The city’s Civilian Review Board is separate from the more recently established Police Accountability Board and Administrative Charging Committee, which date to 2021 and have been established in jurisdictions across Maryland. The Administrative Charging Committee similarly is a panel of nonpolice who consider disciplinary cases pertaining to officer misconduct, but it relies on the police department’s own Internal Affairs Investigation.

Caron Watkins, director of the city’s Office of Equity and Civil Rights, which supports all three police oversight boards, acknowledged Wednesday that much of the focus and attention has recently been on the two newer boards. But, Watkins said, the work of the Civilian Review Board remains “important.”

“As you can see today, we want to make sure that it is equipped to be able to hear the cases that come through,” Watkins said.

She also noted that the city recently hired a “complaint intake specialist” to help “triage” complaints and identify, with complainants, which route would be best for their case.

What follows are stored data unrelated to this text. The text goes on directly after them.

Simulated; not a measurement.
{"formula": "PdAgSn", "space_group": "P4/nmm", "property": "electric field gradients and quadrupole couplings", "method": {"name": "r²SCAN", "program": "our DFT code", "known_error": "In our tests on 74 crystals, 83 quadrupole couplings of various elements lay typically 10% from the measured ones, and within 25% four times in five, though small ones can be far off."}, "notes": ["The gradients are for atoms at rest. Vzz is the tensor's principal value of largest size. A coupling is the size of eQVzz/h, for the isotope's tabulated quadrupole moment Q (Stone, IAEA, INDC(NDS)-0833, 2021).", "Spin–orbit coupling is left out, which can move the gradients at and beside Sn. In our tests it moved some heavy elements' by next to nothing, and Bi's in Bi₂Se₃ by over half.", "The gradient at Pd is what is left of large parts that cancel. In our repeats of gradients over 0.3 × 10²¹ V/m² that passed our other checks, our DFT code's and VASP's sizes differed by over a quarter at 3 of 36 sites of Pd and 12 of 55 of Pt."], "caution": "Some of these results are doubtful; see the notes after them.", "structure": {"origin_choice": 2, "cell": {"a": 3.556, "c": 8.73}, "sites": [["Pd", "2c", 0.25, 0.25, 0.091], ["Ag", "2c", 0.25, 0.25, 0.4254], ["Sn", "2c", 0.25, 0.25, 0.774]], "relaxed_in": "r²SCAN", "starting_structure": "a calculated one from the Alexandria database"}, "values": {"sites": {"Pd": {"Vzz_1e21_V_per_m2": -1.65, "asymmetry": 0.0, "Vzz_axis": "along c (along its bonds to Ag and Sn)", "isotope": "105Pd", "quadrupole_coupling_size_MHz": 26.4, "highest_NQR_line_MHz": 7.92}, "Ag": {"Vzz_1e21_V_per_m2": -4.51, "asymmetry": 0.0}, "Sn": {"Vzz_1e21_V_per_m2": -7.6, "asymmetry": 0.0}}}, "ground_state": {"method": "r²SCAN", "program": "our DFT code", "energy_above_hull_meV_per_atom": 122, "magnetic_order": "none"}, "notes_on_the_results": {"notes": ["By Löwdin's projections, Pd's d orbitals hold 9.41 electrons, and dxy + dx²−y² − (dxz + dyz)/2 − dz² is 0.00, with z along the axis of Vzz. These counts move charge from anions to cations, so they compare only between sites with like neighbours, and to about 0.03 electron. A positive imbalance makes Vzz more positive, but uneven p orbitals, which aren't counted, often outweigh it.", "At Ag and Sn, a coarser mesh of k-points may change the gradient by up to a quarter, or by 0.04 × 10²¹ V/m² where it is small."]}, "run_times": {"this_property": ["Our DFT code, r²SCAN single point with electric field gradients (6 atoms, 3,584 k-points): 31 s on 16 vCPUs (Intel Xeon).", "Our DFT code, r²SCAN single point with electric field gradients (6 atoms, 1,620 k-points): 55 s on 4 vCPUs (Intel Xeon).", "Our DFT code, r²SCAN single point (6 atoms, 768 k-points): 25 s on 4 vCPUs (Intel Xeon).", "Together these used 14 vCPU-minutes."]}}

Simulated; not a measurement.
{"formula": "Sc6RuAs2", "space_group": "P-62m", "property": "a calculation that gave no result", "of": {"calculation": "magnetocrystalline anisotropy", "settings": {"functional": "r2SCAN", "self-consistent": false}}, "method": {"name": "magnetocrystalline anisotropy, for the crystal as relaxed in r²SCAN", "program": "dft"}, "caution": "The crystal's structure or ground state is in some doubt; see the notes after the results.", "structure": {"cell": {"a": 7.337, "c": 3.889}, "sites": [["Sc", "3f", 0.406, 0, 0], ["Sc", "3g", 0.7546, 0, 0.5], ["Ru", "1a", 0, 0, 0], ["As", "2d", "1/3", "2/3", 0.5]], "relaxed_in": "r²SCAN", "starting_structure": "a calculated one from the Open Quantum Materials Database"}, "ground_state": {"method": "r²SCAN", "program": "dft", "energy_above_hull_meV_per_atom": 18, "magnetic_order": "ferromagnetic", "kind_of_order_is_decided_in_this_method": false}, "notes_on_the_results": {"notes": ["The anisotropy is not settled, since the spins' response to spin–orbit coupling could not be solved.", "The remaining notes are on the crystal's structure and ground state.", "The magnetic order is undecided, since the lowest states are too close to rank with confidence. DFT often gives a metal weak moments that the real one lacks, so this one's may not be real.", "In its magnetic order, a distortion shifts atoms by up to 0.08 Å, which is averaged out in the structure that is given."]}, "run_times": {"this_calculation": ["r²SCAN single point with force-theorem magnetic anisotropy, stopped by an error (9 atoms, 250 k-points, spin-polarised): 54 s on 16 vCPUs (AMD EPYC)."]}}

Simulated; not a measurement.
{"formula": "Sc6PTe5", "space_group": "C2/m", "property": "plasma frequency and Fermi velocity", "method": {"name": "r²SCAN", "program": "The DFT code and BoltzTraP2 26.3.1", "known_error": "In our tests on 28 metals, its plasma frequencies missed the measured ones by 13% in the median and were mostly too high, most of all in the magnets Fe and FeSn, at 1.7 and 2.6 times the measured."}, "notes": ["BoltzTraP2 interpolated the bands from 595 irreducible k-points. The sums over the Fermi surface are at 300 K, without spin–orbit coupling. The plasma frequency is Drude's, unscreened. All electrons are taken to have one mean free path λ, which isn't calculated. Correlations that make electrons heavier are left out.", "These are the figures of the magnetic order that is given, and can change much with that order."], "caution": "The crystal's structure or ground state is in some doubt; see the notes after the results.", "structure": {"cell": {"a": 7.133, "b": 12.353, "c": 7.096, "beta": 109.42}, "sites": [["Sc", "4i", 0.2115, 0, 0.7725], ["Sc", "8j", 0.2173, 0.1443, 0.2212], ["P", "2a", 0, 0, 0], ["Te", "2d", 0, 0.5, 0.5], ["Te", "4g", 0, 0.3347, 0], ["Te", "4h", 0, 0.1753, 0.5]], "relaxed_in": "r²SCAN", "starting_structure": "a guess, made by putting other elements into another crystal's structure, and relaxing or resizing it with learned potentials"}, "values": {"plasma_frequency_eV": 1.8, "rms_fermi_velocity_1e5_m_per_s": 2.36, "resistivity_times_mean_free_path_1e-16_ohm_m2": 38.7, "lowest_plasma_frequency_eV": 1.65, "highest_plasma_frequency_eV": 1.96, "resistivity_times_mean_free_path_along_best_axis_1e-16_ohm_m2": 32.6, "resistivity_times_mean_free_path_along_worst_axis_1e-16_ohm_m2": 44.8, "spin_polarisation_of_current_percent": -72}, "ground_state": {"method": "r²SCAN", "program": "dft", "energy_above_hull_meV_per_atom": 13, "magnetic_order": "ferromagnetic", "kind_of_order_is_decided_in_this_method": false}, "notes_on_the_results": {"notes": ["The plasma frequency is 1.96 eV at 8° from [101], 1.78 at 8° from [10−1] and 1.65 along b, with a root mean square of 1.80.", "The resistivity times λ is 32.6 × 10⁻¹⁶ Ω m² at 10° from [101], 40.9 at 10° from [10−1] and 44.8 along b, with a harmonic mean of 38.7.", "The mean plasma frequency is 0.67 eV for the majority spin and 1.67 eV for the minority spin, which add in squares. In these sums the two spins have 0.16 and 0.38 states per eV and atom, with root-mean-square velocities of 1.60 and 2.61 × 10⁵ m/s. With one relaxation time, the current's spin polarisation is 72%, in favour of the minority spin.", "The remaining notes are on the crystal's structure and ground state.", "The magnetic order is undecided, since no order with opposed spins was tried. DFT often gives a metal weak moments that the real one lacks, so this one's may not be real."]}, "run_times": {"this_property": ["r²SCAN single point with band energies, 5 runs (12 atoms, 288 k-points, spin-polarised): from 34 s (bands at 88 k-points) to 70 s (bands at 595 k-points) on 16 vCPUs (AMD EPYC), summing to 4.5 min.", "BoltzTraP2, band interpolation and Boltzmann transport, 3 runs (12 atoms, 8 bands): from 3 s (88 irreducible k-points) to 3 s (595 irreducible k-points) on 4 vCPUs (Intel Xeon), summing to 9 s.", "Together these used 72 vCPU-minutes."]}}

Under the statutory process for the Civilian Review Board, members consider each complaint and determine whether to authorize an independent investigation by the board. For those complaints that are investigated, the board reviews completed investigative reports and reaches findings. It passes those on as a recommendation for discipline to the police chief. The recommendations are not binding.

If a complainant files directly with police, it’s possible that police could conduct an internal investigation while an investigation by the Civilian Review Board is simultaneously proceeding.

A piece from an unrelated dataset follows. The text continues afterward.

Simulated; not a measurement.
{"formula": "Lu6Ge4O17", "space_group": "P2/c", "property": "Bader charges", "method": {"name": "r²SCAN, with Bader's analysis of the density", "program": "our DFT code", "known_error": "In our tests on over 100 crystals, our DFT code's and VASP's mean charges of an element differed by 0.01 e in the median, and by about 0.3 e at most, in perchlorates, where our DFT code's match a calculation with all the electrons."}, "notes": ["Sites are numbered by element in the order of the structure's list, and are given only where an element's atoms differ by 0.05 e or more.", "A Bader charge is not an oxidation state: in a salt it's usually smaller, and in an alloy it also counts how the atoms share the space.", "Our own script averages the atoms' charges, and gives any maximum of the density on a bond between two like atoms of a non-metal or metalloid to those atoms.", "The remaining notes are on the crystal's structure and ground state.", "The gap in r²SCAN is typically 20 to 30% too narrow, by our tests."], "structure": {"cell": {"a": 10.89, "b": 6.868, "c": 10.528, "beta": 111.58}, "sites": [["Lu", "4g", 0.073, 0.1617, 0.4266], ["Lu", "4g", 0.3304, 0.4053, 0.6946], ["Lu", "4g", 0.4515, 0.2533, 0.0256], ["Ge", "4g", 0.117, 0.3613, 0.8967], ["Ge", "4g", 0.2764, 0.0761, 0.229], ["O", "2e", 0, 0.5296, 0.25], ["O", "4g", 0.0549, 0.1558, 0.9488], ["O", "4g", 0.1286, 0.1426, 0.2482], ["O", "4g", 0.1461, 0.4477, 0.5128], ["O", "4g", 0.2573, 0.1122, 0.6119], ["O", "4g", 0.2597, 0.3239, 0.8623], ["O", "4g", 0.344, 0.2764, 0.1722], ["O", "4g", 0.4005, 0.0222, 0.3872], ["O", "4g", 0.4855, 0.4229, 0.6126]], "relaxed_in": "r²SCAN", "starting_structure": "a measured one from the Crystallography Open Database"}, "values": {"mean_charges_e": {"Lu": 2.25, "Ge": 2.48, "O": -1.38}, "charges_of_unlike_sites_e": {"O1": -1.34, "O2": -1.36, "O3": -1.37, "O4": -1.37, "O5": -1.37, "O6": -1.37, "O7": -1.4, "O8": -1.37, "O9": -1.44}, "mean_basin_volumes_Å3": {"Lu": 12.4, "Ge": 7.6, "O": 15.4}}, "ground_state": {"method": "r²SCAN", "program": "our DFT code", "energy_above_hull_meV_per_atom": 14, "magnetic_order": "none"}, "run_times": {"this_property": ["Our DFT code, r²SCAN single point with Bader charges (54 atoms, 54 k-points): 38 s on 16 vCPUs (AMD EPYC)."]}}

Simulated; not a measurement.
{"formula": "K2BaZn2Se4", "space_group": "C2/m", "property": "effective masses", "method": {"name": "r²SCAN+rVV10 without spin–orbit coupling or phonons, as the bare bands' conductivity masses, averaged over each edge's carriers at 300 K", "program": "The DFT code and BoltzTraP2 26.3.1", "known_error": "In our tests against HSE06 with spin–orbit coupling, r²SCAN's mean masses were 8% off for the electrons of 12 semiconductors and 13% off for the holes of nine, which were mostly too light."}, "notes": ["A carrier's mass is the harmonic mean over directions.", "The distance to the next band is the least at one k-point, among the states within 0.1 eV of the edge.", "Coordinates of k are in the reciprocal axes of the conventional cell.", "The remaining notes are on the crystal's structure and ground state.", "The gap in r²SCAN+rVV10 is typically 20 to 30% too narrow, by our tests."], "values": {"electron_mass_mₑ": 0.28, "electron_masses_by_direction_mₑ": {"along b": 0.25, "at 15° from a": 0.27, "at 15° from the normal to the ab plane": 0.34}, "electron_density_of_states_mass_mₑ": 0.27, "effective_density_of_conduction_states_at_300_K_per_cm3": 3.6e+18, "conduction_bottom_at": "Γ", "distance_to_the_next_conduction_band_eV": 0.44, "hole_mass_mₑ": 0.96, "hole_masses_by_direction_mₑ": {"along b": 0.36, "at 7° from c": 3.5, "at 7° from the normal to the bc plane": 9.4}, "hole_density_of_states_mass_mₑ": 1.9, "effective_density_of_valence_states_at_300_K_per_cm3": 6.5e+19, "valence_top_at": "zone-boundary point k = (1, 0, −0.5)", "distance_to_the_next_valence_band_eV": 0.14}, "structure": {"cell": {"a": 16.934, "b": 4.219, "c": 8.707, "beta": 118.37}, "sites": [["K", "4i", 0.1173, 0, 0.5771], ["Ba", "2a", 0, 0, 0], ["Zn", "4i", 0.3284, 0, 0.0354], ["Se", "4i", 0.2193, 0, 0.1564], ["Se", "4i", 0.4817, 0, 0.2582]], "relaxed_in": "r²SCAN+rVV10", "starting_structure": "a calculated one from the Alexandria database"}, "ground_state": {"method": "r²SCAN+rVV10", "program": "dft", "energy_above_hull_meV_per_atom": 49, "magnetic_order": "none"}, "run_times": {"this_property": ["r²SCAN+rVV10 single point with band energies, 6 runs (9 atoms, 40 k-points): from 4 s (bands at 58 k-points) to 10 s (bands at 320 k-points) on 16 vCPUs, summing to 50 s.", "BoltzTraP2, band interpolation and Boltzmann transport (9 atoms, 4 bands, 629 irreducible k-points): 26 s on 4 vCPUs (AMD EPYC).", "Together these used 15 vCPU-minutes."]}}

The five new members join a board that has been plagued by vacancies for a number of months. In January, there were just two board members out of nine voting members, one for each police district.

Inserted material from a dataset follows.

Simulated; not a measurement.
{"formula": "ZrZn2", "space_group": "Fd-3m", "property": "sound speeds, the Debye temperature, and rough estimates of the thermal conductivity", "method": {"name": "Christoffel's equation for sound, starting from the crystal as relaxed in r²SCAN+D4", "program": "dft", "run_in": "r²SCAN+D4", "by_quantity": ["Debye temperature, longitudinal speed of sound, transverse speed of sound: r²SCAN+D4, from the elastic constants"], "in_general": "The elastic constants, from strained cells in the ground state's own method, give the speeds and the Debye temperature. Cahill's model gives the conductivity of a glass, and Slack's formula a rough one for the crystal, with no scattering calculated and the anharmonicity guessed from Poisson's ratio. In our test on 51 measured crystals, with r²SCAN's elastic constants, Slack's was typically off by a factor of 2.6, either way. The ground state's own program gives the stresses. Our own scripts fit the elastic constants to them, and apply the published formulas."}, "values": {"longitudinal_sound_speed_of_a_polycrystal_in_km/s": 5.36, "shear_sound_speed_of_a_polycrystal_in_km/s": 3.16, "Debye_mean_of_the_sound_speeds_in_km/s": 3.5, "highest_sound_speed_in_any_direction_in_km/s": 5.4, "lowest_sound_speed_in_any_direction_in_km/s": 3.09, "acoustic_impedance_of_a_polycrystal_in_MRayl": 40.1, "Debye_temperature_from_the_elastic_constants_in_K": 410, "least_lattice_thermal_conductivity_at_300_K_by_Cahill's_model_in_W/(m_K)": 0.9, "lattice_thermal_conductivity_at_300_K_by_Slack's_formula_in_W/(m_K)": null}, "structure": {"origin_choice": 2, "cell": {"a": 7.335}, "sites": [["Zr", "8a", 0.125, 0.125, 0.125], ["Zn", "16d", 0.5, 0.5, 0.5]], "relaxed_in": "r²SCAN+D4", "starting_structure": "a measured one from the Crystallography Open Database"}, "notes_on_the_results": {"notes": ["Sound, from the elastic constants by the DFT code's r²SCAN+D4: in a polycrystal 5.36 km/s lengthwise and 3.16 in shear, from a bulk modulus of 116 GPa, a shear modulus of 74.6 GPa and a density of 7.47 g/cm³. Its acoustic impedance is 40.1 MRayl.", "The three waves' speeds in km/s are 5.31, 3.21 and 3.21 along a. Over all directions they range from 3.09 to 5.40.", "Debye temperature: 410 K, from a mean speed of 3.50 km/s, which is over the single crystal's directions and weights the slowest waves most.", "Cahill's model gives 0.90 W/(m K) at 300 K for the conductivity that its lattice would have as a glass, which is roughly the least that it could have.", "In r²SCAN+D4 it is a metal, whose electrons carry and scatter heat, so Slack's estimate is left out.", "A scan of these strained cells with the program dftd4 found no sharp step in D4."]}, "run_times": {"this_calculation": ["r²SCAN+D4 relaxation in a fixed cell for the elastic constants, 3 runs (6 atoms, 13×13×13 k-mesh, spin-polarised): from 15 s (1 step) to 61 s (3 steps) on 16 vCPUs, summing to 2.2 min.", "dftd4, D4 dispersion coefficients under strain (6 atoms): 2 s on 4 vCPUs (AMD EPYC).", "Together these used 35 vCPU-minutes."]}}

In April and May, the number of members fell to just one.

Meeting minutes show that board members regularly asked about the status of any incoming board members. In February, according to meeting minutes, a city employee said the process of moving candidates was “on hold” until after the legislative session ended around mid-April.

At the April meeting, the board’s chair attempted to interview applicants herself but was told by the then-director of the Office of Equity and Civil Rights, Dana Moore, that she couldn’t do that because the board was created by the state, not the city, so the powers laid out in the city charter did not apply to it. (Two of the six candidates in April — Maybin and Harris — were among those being sworn in Wednesday.)

Also at the April meeting, voting and nonvoting members questioned why the number of Civilian Review Board complaints were decreasing. At least one attendee suggested that complaints were not being reviewed for whether they fell within the Civilian Review Board’s purview, and instead were being forwarded directly to police.

At the May meeting, the most recent for which minutes are available online, the Office of Equity and Civil Rights reported 11 intakes by the Civilian Review Board and four completed investigations for the year. In 2023, there were at least 43 intakes and 16 completed investigations.

Watkins also noted Wednesday that the Office of Equity and Civil Rights would be doing more community outreach to help build awareness of the ways people can report police misconduct and see it investigated.

Rogers, another new member, said Wednesday that he applied to help create accountability for law enforcement and to show community organizers or residents that there are additional opportunities to lead in Baltimore.

“Often, individuals who are in the community and doing the work aren’t necessarily in these spaces. When they’re not in the spaces, it doesn’t give the opportunities for insight,” said Rogers, who runs a youth male empowerment project called I AM MENtality.

Those community perspectives are important, he said, because “if you’re on the ground all the time, you see the field a lot differently.”